Injective continuous operators between Banach spaces Suppose $X$ and $Y$ are two infinite dimensional Banach spaces. What can we say about the set of all injective continuous linear operators between $X$ and $Y$? Is it always nonempty? 
 A: Piotr Hajłasz' answer nails the problem, however, let me point out that there are easier examples of such pairs of spaces among spaces that have the same density.
Suppose that $X$ fails to have a strictly convex renorming. Thus, there is no injective operator $T$ from $X$ into any space $Y$ that is strictly convex, as if it were $\|x\|^\prime = \|x\| + \|Tx\|$ would be a strictly convex norm on $X$.
Spaces that do not have a strictly convex norm include


*

*$X = \ell_\infty^c(\Gamma)$, the space of all bounded scalar-valued functions on an uncountable set $\Gamma$ that have at most countable support (Day);

*$X = \ell_\infty / c_0$ (Bourgain).


In the latter case, you may even take $Y= \ell_\infty$.
A: Of course the dimension is an obvious obstacle, but even if the space have the same cardinality of Hamel bases the answer is no.
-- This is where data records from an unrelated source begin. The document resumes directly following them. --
Simulation summary

According to r2SCAN+rVV10, HgNa2K2As2 (R-3m) has an E_form of -0.5 eV/atom.
According to r2SCAN, AgTiB (R3m) has an unscreened Drude plasma energy of 2.02 eV, a smallest principal Drude plasma energy ħω_p of 1.29 eV, an energy of the lowest-lying plasmon of 10.19 eV, a plasmonic quality factor −ε_1/ε_2 at 633 nm of 0.57, a fraction of incident sunlight absorbed by an opaque specimen of 39 % and a T_lum (film thickness 10 nm) of 35 %.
Calculated properties

## low-density a-InGaZnO4 model with ρ = 4.75 g·cm⁻³, Zn atom (bonded to 4 O; 2.80 Å from the defect) at an O vacancy (charge +2; the missing O was bonded to 2 In and 1 Ga; nearest metals Ga at 2.0 Å, In at 2.4 Å, Zn at 2.8 Å, Ga at 2.8 Å and In at 2.8 Å)
HSE06 on r2SCAN geometries results
remark: such values missed their lab check; a learned potential made the glass; includes a lasting rearrangement of the glass
quadrupole coupling C_Q of ⁶⁷Zn: 33.5 MHz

At the HSE06 level, the (010) facet of monoclinic ordered Cd₀.₂₅Zn₀.₇₅S₀.₇₅Te₀.₂₅ (#8) (9.9-Å-thick slab) shows a conduction band minimum below the vacuum level of 3.4 eV.
According to vdW-DF-C09, the (100) facet of monoclinic BaAg₂SnS₂Se₂ (#5) (8.2-Å-thick slab) has a conduction band minimum below the vacuum level of 4.0 eV.
At the LAK level, the (010) surface of LiCN (Pnma) (9.1 Å film) shows a conduction band minimum below the vacuum level of 1.8 eV.
According to HISS+SOC, a nanosheet of monoclinic Sb₂SSeI₂ (#6) (1L) (remark: doubtful) has a conduction band minimum below the vacuum level of 4.6 eV.
At the HSE06 level, the (100) facet of monoclinic InPS₂Se₂ (#5) (8.8-Å-thick slab) shows a conduction band minimum below the vacuum level of 4.0 eV.
At the r2SCAN level, the (11-20) surface of La2NiZnO6 (R-3) (11.0 Å film) shows a conduction band minimum below the vacuum level of 5.5 eV.
At the SG4 level, the (110) facet of triclinic lutetium hafnium oxide (Lu₄Hf₃O₁₂) (#2) (7.8-Å-thick slab) shows a conduction band minimum below the vacuum level of 2.1 eV.
At the r2SCAN level, the (100) surface of ScAsS (P4/nmm) (7.3 Å film) shows a conduction band minimum below the vacuum level of 4.4 eV.
According to vdW-DF-cx, the (101) facet of tetragonal lanthanum silver fluoride (LaAgF₄) (#123) (9.9-Å-thick slab) has a conduction band minimum below the vacuum level of 3.2 eV.
According to rVV10, a nanosheet of rhombohedral bismuth gallium tin telluride (BiGaSnTe) (#160) (1L) (remark: doubtful) has a conduction band minimum below the vacuum level of 4.1 eV.
At the PBEsol level, the (10-10) surface of CdCN2 (R-3m) (6.1 Å film) shows a conduction band minimum below the vacuum level of 4.7 eV.
According to sX-LDA, the (110) facet of cubic sodium calcium phosphide (NaCaP) (#216) (19.0-Å-thick slab) has a conduction band minimum below the vacuum level of 2.7 eV.
According to BEEF-vdW, a sheet of VOF2 (Imm2) (2 layers) has a conduction band minimum below the vacuum level of 6.1 eV.
At the r2SCAN level, the (010) facet of orthorhombic Ta₃O₇F (#65) (16.0-Å-thick slab) shows a conduction band minimum below the vacuum level of 3.0 eV.
At the WC level, a slab cut parallel to the (112̄0) plane of Ga₄BP₄Sb (around 8 Å in thickness, indices relative to the ordered structure's axes, outermost P exchanged for As) shows a conduction band minimum below the vacuum level of 4.2 eV.
At the HSE06 level, the (010) facet of orthorhombic scandium indium nitride (Sc₂InN₃) (#59) (4.5-Å-thick slab) shows a conduction band minimum below the vacuum level of 1.9 eV.
At the PBEsol level, the (100) facet of orthorhombic ordered CdS₀.₅Te₀.₅ (#31) (10.9-Å-thick slab) shows a conduction band minimum below the vacuum level of 4.1 eV.
At the optPBE-vdW level, the (010) surface of Mg2TaN3 (C2/m) (9.2 Å film) shows a conduction band minimum below the vacuum level of 4.2 eV.
According to HISS, a nanosheet of monoclinic ScSb₅Se₆Te₃ (#8) (1L) (remark: doubtful) has a conduction band minimum below the vacuum level of 3.7 eV.
At the HSE06 level, the (100) surface of Ba2CoB2O6 (C2/m) (12.5 Å film) (remark: not the ground state) shows a conduction band minimum below the vacuum level of 0.7 eV.
According to HSE06, a (100) film of K2MgGeSe4 (about 12 Å thick (on the ordered crystal's own axes), with Te for the outermost Se) has a conduction band minimum below the vacuum level of 3.7 eV.
At the r2SCAN level, the (001) facet of scheelite-type KTcO₄ (9.4-Å-thick slab) shows a conduction band minimum below the vacuum level of 4.1 eV.
At the r²SCAN+rVV10 level, the (100) facet of orthorhombic ordered InAs₀.₂Sb₀.₈ (#44) (9.1-Å-thick slab) shows a conduction band minimum below the vacuum level of 3.8 eV.
According to LDA, the (112̄0) facet of rhombohedral ZnGeN₂ (#160) (4.8-Å-thick slab) has a conduction band minimum below the vacuum level of 5.3 eV.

At the transition-state theory on r²SCAN+rVV10 (no better than guessing on published processes) level, the initial uptake of tricarbonyl(trimethylenemethane)ruthenium after the inhibitor butanal (100 Pa; a layer with a one-molecule gap in each cell wherever it stays) on clean TiN(100) versus amorphous SiO2 with a surface OH density of 4.1 per nm² (10 Pa precursor partial pressure) (remark: this method missed its lab check on sticking probabilities; first steps on ideal surfaces, not a film's selectivity; one patch of a glass that a learned potential made; the reference surface relaxed to a lower form; the slab has a lower form; this approach missed its lab check on selectivity; uptake on TiN(100) is rough) shows a log10(rate on TiN(100) / rate on SiO2) at 150 °C of -20.0.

Crystal & Symmetry & Method & Remark & Energy of mixing from Ge3Si3N8 and Ge3Sn3N8 in the C2 structure [meV/atom] \\
\hline
monoclinic Ge$_{3}$SnSi$_{2}$N$_{8}$ & C2, no. 5 & HSEsol & doubtful: it includes the strain energy of another functional's geometry & 16.11 \\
formula & case & functional & remark & result \\
\hline
a free-standing (100) film of 5 cation layers cut from non-polar orthorhombic (Pbcn) HfO2 & indexed on a 4.9 × 5.7 × 5.2 Å cell, bare & r2SCAN+rVV10 & not checked against measurements & effective co-ordination number of cation layer 1, counting inwards from each face and averaging the two 4.7; effective co-ordination number of cation layer 2, counting inwards from each face and averaging the two 5.9; effective co-ordination number of cation layer 3, counting inwards from each face and averaging the two 5.9 \\
freestanding Hf$_{0.5}$Zr$_{0.5}$O$_2$ membrane with (101) faces and 5 cation layers, derived from the tetragonal P42/nmc polymorph & indexed on a 3.6 × 3.6 × 5.2 Å cell, Hf and Zr in alternate planes, with 1 × (3 O replaced by 2 N) on each face per 45 Å² cell & r2SCAN+rVV10 & not checked against measurements; it may have no barrier to the lower form; only metastable & effective coordination number (ECoN) of cation layer 1 from the higher-vacuum-level surface 5.6; effective coordination number (ECoN) of cation layer 2 from the higher-vacuum-level surface 6.5; effective coordination number (ECoN) of cation layer 3 from the higher-vacuum-level surface 6.5; effective coordination number (ECoN) of cation layer 4 from the higher-vacuum-level surface 6.9; effective coordination number (ECoN) of cation layer 5 from the higher-vacuum-level surface 5.5 \\
isolated slab with 8 metal-atom layers built from bulk ferroelectric Pca21 ZrO$_2$ in the (011) orientation & polar axis along c, 3 HF adsorbed on each surface per 38 Å² cell & r2SCAN+rVV10 & not checked against measurements & effective coordination number (ECoN) of cation layer 1 from the positive polar face 6.2; effective coordination number (ECoN) of cation layer 2 from the positive polar face 6.8; effective coordination number (ECoN) of cation layer 3 from the positive polar face 6.5; effective coordination number (ECoN) of cation layer 4 from the positive polar face 6.5; effective coordination number (ECoN) of cation layer 5 from the positive polar face 6.4; effective coordination number (ECoN) of cation layer 6 from the positive polar face 6.5 \\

## InGaZnO4 (amorphous), O atom (bonded to 1 In, 1 Ga and 1 Zn; 2.42 Å from the defect) at interstitial H (charge +1; as a hydroxyl; nearest metals Ga at 2.4 Å, Zn at 2.5 Å, Zn at 2.7 Å, Zn at 2.8 Å and Ga at 3.0 Å)
DFT (r2SCAN) results
remark: not checked against measurements; a learned potential made the glass; without the cell's charged background, about 0.2 eV higher per unit of positive charge; with the core hole its sign may differ
initial-state O 1s binding-energy shift (relative to its element's mean in the defect-free film): 0.10 eV
initial-state O 1s binding-energy shift (relative to the same atom without the defect): 0.12 eV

Simulation summary

| Formula | Symmetry | Case | experimental value | Theory | Remark | Result |
|---|---|---|---|---|---|---|
| ordered Mg₀.₂₅Cd₀.₂₅Zn₀.₅S | P3m1, No. 156 | - | - | PET-MAD-S 1.6 (machine-learned potential) | - | volume per atom 21.8 A^3/atom |
| CuBiSCl₂ (100) | Cmcm, No. 63 | 8.0 Å film | - | HSEsol | - | valence band maximum below the vacuum level 6.36 eV |
| Ga₂O₃ | - | (100) thin film, about 12 Å thick, with Al for the outermost Ga | - | r²SCAN | - | CBM depth below vacuum 3.51 eV |
| ordered Mg₀.₅Zn₀.₅O | P3m1, No. 156 | - | Mg0.5Zn0.5O (alloy): band gap = 4.5 eV (film) | PBEsol+D3 | - | calculated largest energy gap near the Fermi level 1.673 eV; calculated HOMO-LUMO gap 1.673 eV |
| Cd2Zn2SiGeS8 | C2/m | - | - | HSE06 | doubtful | calculated largest energy gap near the Fermi level 0.966 eV |
| ordered TiSi₀.₅Ge₀.₅ | C2/m, No. 12 | point defect As_Si, 25% As | - | PW91 | - | density of states within about 0.4 eV of the Fermi energy 0.615 states/eV per atom |
| Ba₂TiSnO₆ | Fm3̄m, No. 225 | - | - | LDA | - | bulk modulus K 180 GPa |
| HfZrO4 | P21/m | (010) surface, 5.4 Å film | - | SevenNet-l3i5 (machine-learned potential) | - | surface energy σ 1.41 J/m2 |
| BiSb₅Se₃Te₆ | Cm, No. 8 | - | - | PET-OMAD-S+D3(BJ) (machine-learned potential) | - | bulk modulus K 47 GPa |
| AlIn5P2As3Sb | Cm | - | - | B3LYP | - | calculated energy gap 0.81 eV |
| ordered NaLiTe₀.₅Se₀.₅ (112̄0) | R3m, No. 160 | 4.7 Å film | - | HSE06@PBE | - | CBM depth below vacuum 1.84 eV |
| ordered Cd₀.₅Hg₀.₅Se₀.₅Te₀.₅ | R3m, No. 160 | point defect Al_Cd, 1 in 7 | - | RPBE | doubtful: it includes the strain energy of another functional's geometry | substitution energy E_sub -0.06 eV |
PET-OMat-S+D3(BJ) (machine-learned potential) run on TlGeBiI6 (space group P312, no. 149) finished: bulk modulus B = 16 GPa
r2SCAN run on Be2CsI5 (space group C2, no. 5) finished: bulk modulus B = 10 GPa
rVV10 run on C7H5As (space group Pc) finished: bulk modulus B = 9 GPa
rigid-ion Morse (force field) run on TiO2 (space group Fd-3m) finished: bulk modulus B = 92 GPa; vs measured: TiO2 (rutile, P42/mnm): bulk modulus 210.6 GPa (298 K, Reuss value from single-crystal elastic constants)
PET-OMat-S (machine-learned potential) run on TiSiC2 (space group P6_3mc, no. 186) finished: bulk modulus B = 173 GPa
MEAM (force field) run on Ni5Co2Mn (space group Cmmm, no. 65) finished: bulk modulus B = 189 GPa
PBEsol run on MnSrBaO4 (space group I4mm, no. 107) finished: bulk modulus B = 121 GPa
r2SCAN run on In4Ga2As3Sb3 (space group P3m1, no. 156) finished: bulk modulus B = 50 GPa
r2SCAN run on ZnMgBa2N (space group P4/mmm, no. 123) finished: bulk modulus B = 38 GPa
PBEsol run on Mn5Ta4Ti (space group P4/mmm, no. 123) finished: bulk modulus B = 244 GPa
SevenNet-0 (machine-learned potential) run on Mg4CoCu3 (space group P4/mmm) finished: bulk modulus B = 75 GPa
PET-OMat-S (machine-learned potential) run on SnNi2Pd (space group P4/mmm, no. 123) finished: bulk modulus B = 158 GPa
PET-OMAD-S (machine-learned potential) run on Ag6InSn (space group P-6m2) finished: bulk modulus B = 92 GPa
r2SCAN run on PbHg3S4 (space group P-43m) finished: bulk modulus B = 52 GPa
PET-MAD-S 1.6 (machine-learned potential) run on InAuSc2 (space group P4/mmm, no. 123) finished: bulk modulus B = 76 GPa
r2SCAN run on Pt4LaBa (space group F-43m, no. 216) finished: bulk modulus B = 136 GPa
DFT results

With HSE06, we obtain for Br3 Ce1 I1 (space group #12) a calculated smallest direct gap of 1.65 eV, a calculated Eg^SOC of 1.37 eV and a calculated lowest direct bandgap including spin-orbit interaction of 1.37 eV.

With r2SCAN+rVV10, we obtain for KAg₃Cl₄ [I4̄2m] a ⟨q_Bader⟩(K) of 0.85 e, a ⟨q_Bader⟩(Ag) of 0.57 e and a ⟨q_Bader⟩(Cl) of -0.64 e.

{"formula": "Mn2Ti3SnO12", "sg": "P21", "xc": "r2SCAN+U", "volume [Å³ per atom]": 10.1}
{"formula": "hafnium titanate", "sg": "Pmma", "xc": "r2SCAN meta-GGA", "volume [Å³ per atom]": 12.7}
{"formula": "LiZr2N3", "sg": "C2/c", "xc": "r2SCAN meta-GGA", "volume [Å³ per atom]": 11.7}
{"formula": "BaBiMn3AlO7", "sg": "P31c", "xc": "r2SCAN+U", "volume [Å³ per atom]": 14.6}
{"formula": "Li3Ba5Ag2Te5F5", "sg": "P2/c", "xc": "HSE06 hybrid DFT", "volume [Å³ per atom]": 24.9}
{"formula": "Sc-Pt-Ga compound ScPt5Ga2", "sg": "Pbam", "xc": "r2SCAN meta-GGA", "volume [Å³ per atom]": 15.6}
{"formula": "LaRuOsSi2", "sg": "P4/nmm", "xc": "r2SCAN meta-GGA", "volume [Å³ per atom]": 17.7}
{"formula": "CdSnF6", "sg": "R-3", "observed": "volume = 15.06 Å³/atom (diffraction)", "xc": "r2SCAN+rVV10", "volume [Å³ per atom]": 14.2}
{"formula": "potassium copper tungsten oxide (KCu7W8O32)", "sg": "C2", "xc": "r2SCAN+U", "volume [Å³ per atom]": 11.2}
{"formula": "Zn23SnMo8N32", "sg": "Cm", "xc": "r2SCANh", "volume [Å³ per atom]": 12.2}
{"formula": "Sc2Re3Si", "sg": "P63/mmc", "xc": "r2SCAN meta-GGA", "volume [Å³ per atom]": 16.6}
{"formula": "RbGaH3", "sg": "P21/c", "xc": "r2SCAN meta-GGA", "volume [Å³ per atom]": 18.7}
{"formula": "silver hafnium titanium selenide (AgHfTi2Se6)", "sg": "P-31m", "xc": "r2SCAN meta-GGA", "volume [Å³ per atom]": 22.9}
{"formula": "Sr11P6O2", "sg": "Ibam", "xc": "r2SCAN meta-GGA", "volume [Å³ per atom]": 28.0}
{"formula": "Ba2TaNbC2N2", "sg": "Pmma", "xc": "r2SCAN meta-GGA", "volume [Å³ per atom]": 17.5}
{"formula": "lithium magnesium tungsten oxide (Li2Mg2W2O9)", "sg": "P3c1", "xc": "r2SCAN meta-GGA", "volume [Å³ per atom]": 10.5}
{"formula": "zirconium tin carbide (Zr2Sn2C)", "sg": "P-3m1", "xc": "r2SCAN meta-GGA", "volume [Å³ per atom]": 20.2}
{"formula": "molybdenum ruthenium boride (Mo2RuB2)", "sg": "P4/mbm", "xc": "r2SCAN meta-GGA", "volume [Å³ per atom]": 11.1}
{"formula": "Sr4Ti3GeO12", "sg": "P4/m", "xc": "r2SCAN meta-GGA", "volume [Å³ per atom]": 11.7}
{"formula": "V2GeAs", "sg": "P21/m", "xc": "r2SCAN meta-GGA", "volume [Å³ per atom]": 16.0}
{"formula": "yttrium scandium oxide (Y7ScO12)", "sg": "C2/c", "xc": "r2SCAN+rVV10", "volume [Å³ per atom]": 14.4}
{"formula": "lithium iron chromium oxide (Li4Fe3CrO8)", "sg": "P-4m2", "xc": "r2SCAN+U", "volume [Å³ per atom]": 8.8}
{"formula": "α-Mn-type Hf5Re24", "xc": "r2SCAN meta-GGA", "volume [Å³ per atom]": 15.8}
{"formula": "titanium aluminum silicide (TiAl2Si)", "sg": "I-4m2", "xc": "r2SCAN meta-GGA", "volume [Å³ per atom]": 14.6}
* Ni$_6$FeMn (P4/mmm, #123), uniaxial strain ∥ [001]: +3%: r2SCAN electronic density of states near the Fermi level (within about 0.2 eV) 0.464 states/eV per atom, electron spin polarization in an energy window around E$_F$ -39.83 %, largest atomic spin magnetic moment 3.532 μB
* CdNiPt$_2$ (C2/m, #12), under biaxial strain of +1% in the (010) plane, other dimensions fixed: MACE-MPA-0 (machine-learned potential) E$_{strained}$ − E$_{unstrained}$ 3.596 meV/atom, average in-plane stress (tensile positive) 3.622 GPa
* MoSTe (P-3m1, #164): PBE+D3(BJ) atomic volume 20.5 Å3/atom
* In$_2$CdPdLi$_4$ (R3m, #160): PBE enthalpy of formation -0.39 eV per atom
* SnSi7 (Amm2), +2% biaxial strain in the (001) plane: PBEsol (remark: doubtful: differences from other cells or methods may come from unequal k-meshes, smearings or other settings; without LO-TO splitting) ω$_{max}$(Γ) 468 cm^-1
* Sr2InNbO6 (Amm2): PBE mass density 5.517 g/cm³, mean NN distance 2.097 Å, a 8.237 Å, lattice constant b 5.875 Å, c-axis length 5.958 Å, mean Sr-site bond distance (CN = 3) 2.657 Å
* As$_2$O$_5$ (Fdd2, #43), under biaxial strain of +2.4% in the (100) plane, other dimensions fixed: PBEsol E$_{strained}$ − E$_{unstrained}$ 1.885 meV/atom, average in-plane stress (tensile positive) 1.134 GPa
* W$_2$MgCaS$_8$ (I-4, #82): PET-OMAD-S (machine-learned potential) atomic volume 22.1 Å3/atom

Simulation summary

## HfO2 glass, Ru incorporated on the Hf site, avg. over sites
HSE results
remark: this method failed its lab check; a learned potential made the glass
double acceptor level (-2/-1) above Ev: 3.47 eV
double acceptor level (-2/-1) below Ec: 2.14 eV

## amorphous Si60N21B11H8 at 2.279 g/cm³
r2SCAN+rVV10 results
remark: a learned potential made the glass; the alloy has partly unmixed; this method failed its lab check; its conductivities tend to be low
thermal conductivity (Allen-Feldman, 100 K): 0.384 W/mK
thermal conductivity (Allen-Feldman, 150 K): 0.525 W/mK
thermal conductivity (Allen-Feldman, 200 K): 0.611 W/mK
thermal conductivity (Allen-Feldman, 250 K): 0.665 W/mK
thermal conductivity (Allen-Feldman, 400 K): 0.741 W/mK
thermal conductivity (Allen-Feldman, 500 K): 0.763 W/mK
Calculated properties

Measurements on GaP (F-43m) find a volume of 20.24 Å³/atom (diffraction). cubic GaP (gallium phosphide) in Pa3̄, no. 205 was studied in r²SCAN, where its volume per atom equals 18.7 Å^3/atom. Measurements on Cs2TeBr6 (Fm-3m) find a volume of 35.85 Å³/atom (diffraction). vacancy-ordered double perovskite Cs₂TeBr₆ was studied in HSE, where its volume per atom equals 39.1 Å^3/atom. Within HSE, W2MoAl7Co in Cm is found to have a volume per atom of 14.4 Å^3/atom. SrCaTi4O10 in P1 was studied in HSE, where its volume per atom equals 13.1 Å^3/atom. rhombohedral La-Ni compound La₂Ni₁₇ in R3̄m, no. 166 was studied in PET-OMat-S (machine-learned potential), where its volume per atom equals 12.9 Å^3/atom. Within GGA-PBEsol, monoclinic LaSrAsSe in P2₁/m, no. 11 is found to have a volume per atom of 29.4 Å^3/atom. HfZrO2Se2 in Pmm2 (at 2.5 GPa) was studied in PET-MAD-S 1.6+D3(BJ) (machine-learned potential), where its volume per atom equals 19.2 Å^3/atom. NiAgCu2 in P2/m (-1% biaxial strain in the (100) plane) was studied in SevenNet-0 (machine-learned potential), where its volume per atom equals 13.1 Å^3/atom.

DFT-PBEsol gives ZrTi3O8 [P2/m] (+3% (100) biaxial strain) a CBM effective mass of 0.95 m_e. DFT (r2SCAN) predicts that sphalerite-type CdTe (uniaxial [110] strain of +2.4%, laterally clamped) has a CBM effective mass of 0.09 m_e. Experiment gives unstrained CdTe (F-43m) an electron mass of 0.11 m_e (density-of-states). DFT-PBEsol predicts that HfO2 [P42/nmc] (-1.2% (100) biaxial strain) has a CBM effective mass of 0.77 m_e. DFT-PBE predicts that MgZnB4C4 [P2/m] has a CBM effective mass of 0.42 m_e. PBE+D3(BJ) predicts that MgCdS10 [C2/m] has a CBM effective mass of 0.69 m_e. DFT-PBEsol predicts that wurtzite AlN [P63mc] (+2% uniaxial strain along [0001]) has a CBM effective mass of 0.29 m_e. PBE+D3(BJ) gives Al2PAs [R3m] (uniaxial [0001] strain of +3%, laterally clamped) a CBM effective mass of 0.33 m_e. DFT-PBEsol predicts that gamma-Si3N4 [Fd-3m] (+2.4% (001) biaxial strain) has a CBM effective mass of 0.38 m_e. When Si3N4 (amorphous) is measured, the electron mass is 0.5 m_e (film, approximate value). PBE+D3 predicts that Mg6S4TeSe [R3] has a CBM effective mass of 0.24 m_e. PW91 predicts that Ta2O5 [Pmm2] has a CBM effective mass of 0.57 m_e. DFT-PBEsol gives KScHf2O6 [P4/mmm] (remark: doubtful) a CBM effective mass of 0.88 m_e. DFT (LDA) gives Al8P3As5 [Pm] (uniaxial [001] strain of -3.6%, laterally clamped) a CBM effective mass of 0.31 m_e. WC predicts that Ga5AlP4As2 [P3m1] (+1.6% uniaxial strain parallel to [11-20]) (remark: doubtful: the result may have an error that comes from the set-up or the analysis) has a CBM effective mass of 0.23 m_e. DFT-PBEsol gives Li3NbO4 [Pnma] (constrained to the Li3VO4 lattice) (remark: doubtful) a CBM effective mass of 1.09 m_e. DFT (LDA) predicts that K6ZnS4 [P63mc] (+0.75% uniaxial strain along [11-20]) has a CBM effective mass of 0.33 m_e. DFT-PBE gives InAlN2 [Cm] (-0.8% biaxial strain in the (001) plane) a CBM effective mass of 0.18 m_e. SCAN predicts that KLiNb2O6 [R3m] (-1.6% (0001) biaxial strain) has a CBM effective mass of 2.01 m_e. SCAN predicts that Cd3ZnSe4 [P3m1] has a CBM effective mass of 0.10 m_e. DFT (r2SCAN) gives La2YLuO6 [P3m1] (-2% (0001) biaxial strain) a CBM effective mass of 1.53 m_e. DFT-PBE gives Mo2F5 [C2/c] (remark: not the ground state; doubtful: the run may have ended in a false, metastable or unconverged electronic or spin state) a CBM effective mass of 1.05 m_e. DFT-PBE gives Sr3MgPtO6 [R-3c] (remark: doubtful) a CBM effective mass of 5.77 m_e. DFT-PBEsol gives Hf2GeSiO8 [Cmm2] (+1.8% shear strain between [001] and [100]) a CBM effective mass of 0.59 m_e. PBE+D4 gives Al2SeS [P-6m2] a CBM effective mass of 0.50 m_e. DFT-PBE predicts that SiGe [P3m1] (at 2 GPa) has a CBM effective mass of 0.22 m_e.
Calculated properties

When CaLaN4 (#5) is calculated with PBEsol, the longitudinal sound speed in the polycrystalline material is 5.283 km/s, the transverse elastic wave velocity in the polycrystal is 2.779 km/s and the θD from elastic constants is 388.2 K.
We ran HISS on K2PtSe2 (#71) and found that its calculated band-gap energy is 2.49 eV.
We ran rMS-RPBEl on Cs3Bi3Te2SSe3 (#8) (remark: doubtful) and found that its harmonic mean of the directional hole effective masses is 0.870 m0.
We ran HISS+SOC on LaYCN2O2 (#156) (at 15 gigapascals) and found that its atomic volume is 13.7 A^3/atom.
When BaBi2O4 (Cmcm) is calculated with HSE06, the ρ is 8.509 g/cm³, the average nearest-neighbor distance is 2.373 angstrom, the cell parameter a is 3.531 angstrom, the length of lattice vector b is 11.77 angstrom, the length of lattice vector c is 11.63 angstrom and the average distance from the Bi site to its 6 nearest neighbors is 2.414 angstrom.
We ran MACE-MPA-0+D3(BJ) (machine-learned potential) on AlGaSi2O6 (P31m) and found that its Hill shear modulus is 74.34 GPa, its Hill Young's modulus EH is 192.0 GPa, its Γ-point frequency of the computational cell's topmost phonon branch is 781.2 cm-1, its ΔE_mix vs. P-31m GaSiO3 and P-31m AlSiO3 is -24.36 meV atom⁻¹, its Poisson's ratio from the Hill-averaged bulk and shear moduli is 0.291 and its longitudinal sound speed in the polycrystalline material is 8.351 km/s.
When Al2S2Te (#109) is calculated with HSE06, the calculated band-gap energy is 3.57 eV.
We ran PBEsol on B3 ZnO (+2.4% uniaxial deformation along [001]) and found that its E_strained − E_unstrained is 1.173 meV atom⁻¹ and its longitudinal stress in uniaxial tension (+) or compression (−) is 1.436 GPa.
We ran OFR2 on Mg2CdZnSe4 (P-4m2) and found that its formation energy is -1.00 eV atom⁻¹.
When PtIn2 (#225) is calculated with PET-OMAD-S (machine-learned potential), the atomic volume is 21.6 A^3/atom. As measured, PtIn2 (Fm-3m) has a volume of 21.37 Å³/atom (diffraction).
When InGa3P3Sb (#156) (at 1 gigapascals) is calculated with PBE0, the calculated minimum direct energy gap is 0.975 eV.
We ran r2SCAN on BaSiTeO6 (#188) and found that its harmonic mean of the directional hole effective masses is 1.858 m0.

For example in the paper
A. Avilés, P. Koszmider, 
A Banach space in which every injective operator is surjective.
Bull. Lond. Math. Soc. 45 (2013), no. 5, 1065–1074
the authors constructed an infinitely dimensional Banach space $X$ such that if $T:X\to X$ is bounded and injective, then $T(X)=X$. Therefore if $Y$ is a subspace of $X$, then one cannot find an injective operator $T:X\to Y$.